The economic uncertainty caused by the U.K.’s referendum on its European Union membership this week will put a lid on Germany’s robust export growth this year, the country’s leading foreign trade group stated Monday.
Earlier predictions that German exports would grow 4.5% in 2016 needed to be revised downwards, Anton F. Börner, president of the Federation of German Wholesale, Foreign Trade and Services, said in Berlin.
“It will be 4.1% minus X,” he said. ” I cannot estimate X for you.” The federation will present a revised estimate later this summer.
A vote for a British exit from the EU, or “Brexit,” on Thursday would be most damaging, Börner said, calling it “the end of the EU as we know it”. It would have a “suction effect”, embolden populist parties across the EU, and damage the region’s economy, he said.
“Brexit leads to insecurity and a loss of trust over the years. This is poison for the economy in the U.K. and in all of Europe,” he said, pointing to the British stock market and the pound Sterling as particularly vulnerable in the immediate aftermath of a Leave vote.
The pound weakened last week as some polls predicted the leave side would win the vote. Tumbling exchange rates against the dollar and euro would continue after a vote to leave, Börner said. “We (in Germany) will also have a loss in growth that you could feel,” he added.
Börner, however, said German and European politicians should–and would–allow the U.K. to retain access to the EU’s single market, even if it votes to leave the bloc.
“Bridges will be built to them,” he said, mentioning Norway’s arrangement.
Leading politicians in Germany and Europe, including recently Finance Minister Wolfgang Schäuble, have warned Britain wouldn’t retain access to the single market if it left the EU and would have to renegotiate this access.
Thilo Brodtmann, managing director of Germany’s influential mechanical engineering association VDMA, also warned on Monday that “for Great Britain to leave the EU would be a setback for Europe as an industry hub… A long period of insecurity would follow a Brexit.”

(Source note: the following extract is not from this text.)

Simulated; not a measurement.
{"series": "Adsorption of AlMe3 on fluorinated SiO₂", "what_changes": "its form and face", "about": "These values are gathered from the members' own records, and the series may have further members that aren't given here. A pair of members is compared in the methods that have both. The methods disagree on it if two put it in opposite orders, each by more than any stated margin, and it's otherwise too close to tell if one is within that margin. Signs are counted likewise. A percentage is null where the mean size is within the margin. Agreement between methods doesn't show that they're right.", "quantities": [{"quantity": "adsorption energy, in eV", "methods_and_checks": ["Plane-wave PAW DFT, with one adsorbate in a periodic slab's cell. A learned potential proposed the poses, r²SCAN+rVV10 relaxed the best, and the other functionals took its lowest structure, which they relaxed again on metals and left as it was elsewhere, so another form may be lower in them. Each value is for the lowest structure found in which the adsorbate stays whole, counted from the clean slab and the free adsorbate, and is negative for binding. A member that reacted in every start has no such value, and is missing. Reactions weren't searched for and no barrier was calculated, so a member with no remark on a lower product may be only metastable too. Members can also differ in their cell, as each one's coverage shows, and unlike surfaces in their slab's thickness and in how fully they're ended."], "members": [{"member": "α-quartz SiO₂(0001) with 9.7 F per nm²", "note": "0.7 per nm²; Al partly bonded to the surface's F at 2.19 Å; counted from the monomer, though its vapour can be largely dimers; the search also met a lower product of a reaction, at -1.39 eV in r²SCAN+rVV10; its class is unchecked against measurements", "r²SCAN+rVV10": -0.46, "rev-vdW-DF2": -0.36, "RPBE-D3": -0.33, "HSE06-D3": -0.46, "ωB97M-V": -0.45}, {"member": "α-cristobalite SiO₂(101) with 4.9 F per nm²", "note": "0.6 per nm²; Al partly bonded to the surface's F at 2.23 Å; counted from the monomer, though its vapour can be largely dimers; its class is unchecked against measurements", "r²SCAN+rVV10": -0.53, "rev-vdW-DF2": -0.41, "RPBE-D3": -0.38, "HSE06-D3": -0.53, "ωB97M-V": -0.53}, {"member": "amorphous SiO₂ with 4.1 F per nm²", "note": "0.7 per nm²; Al partly bonded to the surface's F at 2.26 Å, reaching below the outermost atoms; counted from a metastable form of the clean slab; counted from the monomer, though its vapour can be largely dimers; the search also met a lower product of a reaction, at -2.20 eV in r²SCAN+rVV10; its class is unchecked against measurements", "r²SCAN+rVV10": -0.59, "rev-vdW-DF2": -0.47, "RPBE-D3": -0.43, "HSE06-D3": -0.63, "ωB97M-V": -0.61}], "agreement": {"margin": 0.05, "all methods": {"on_each_member's_sign": {"agree": 3, "disagree": 0}, "on_each_pair's_order": {"agree": 1, "disagree": 0, "too_close_to_tell": 2}}, "rev-vdW-DF2 against r²SCAN+rVV10": {"on_each_member's_sign": {"agree": 3, "disagree": 0}, "on_each_pair's_order": {"agree": 2, "disagree": 0, "too_close_to_tell": 1}, "mean_difference": 0.113, "mean_absolute_difference_as_percent_of_the_mean_size": 21.5, "mean_absolute_difference_in_changes_between_members_as_percent_of_their_mean_size": 15.4}, "RPBE-D3 against r²SCAN+rVV10": {"on_each_member's_sign": {"agree": 3, "disagree": 0}, "on_each_pair's_order": {"agree": 1, "disagree": 0, "too_close_to_tell": 2}, "mean_difference": 0.147, "mean_absolute_difference_as_percent_of_the_mean_size": 27.8, "mean_absolute_difference_in_changes_between_members_as_percent_of_their_mean_size": 23.1}, "HSE06-D3 against r²SCAN+rVV10": {"on_each_member's_sign": {"agree": 3, "disagree": 0}, "on_each_pair's_order": {"agree": 3, "disagree": 0}, "mean_difference": -0.0133, "mean_absolute_difference_as_percent_of_the_mean_size": 2.5, "mean_absolute_difference_in_changes_between_members_as_percent_of_their_mean_size": 30.8}, "ωB97M-V against r²SCAN+rVV10": {"on_each_member's_sign": {"agree": 3, "disagree": 0}, "on_each_pair's_order": {"agree": 3, "disagree": 0}, "mean_difference": -0.00333, "mean_absolute_difference_as_percent_of_the_mean_size": 1.9, "mean_absolute_difference_in_changes_between_members_as_percent_of_their_mean_size": 23.1}}}]}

Three quarters of the machines built in Germany are exported outside of the country, according to the group. The U.K is the fourth most-important foreign market for the sector, with a trade volume of EUR7.2 billion ($8.12 billion) in 2015. According to the group, machine exports to the U.K. fell in the first quarter this year to around EUR1.7 billion, a 4% drop over the same period last year.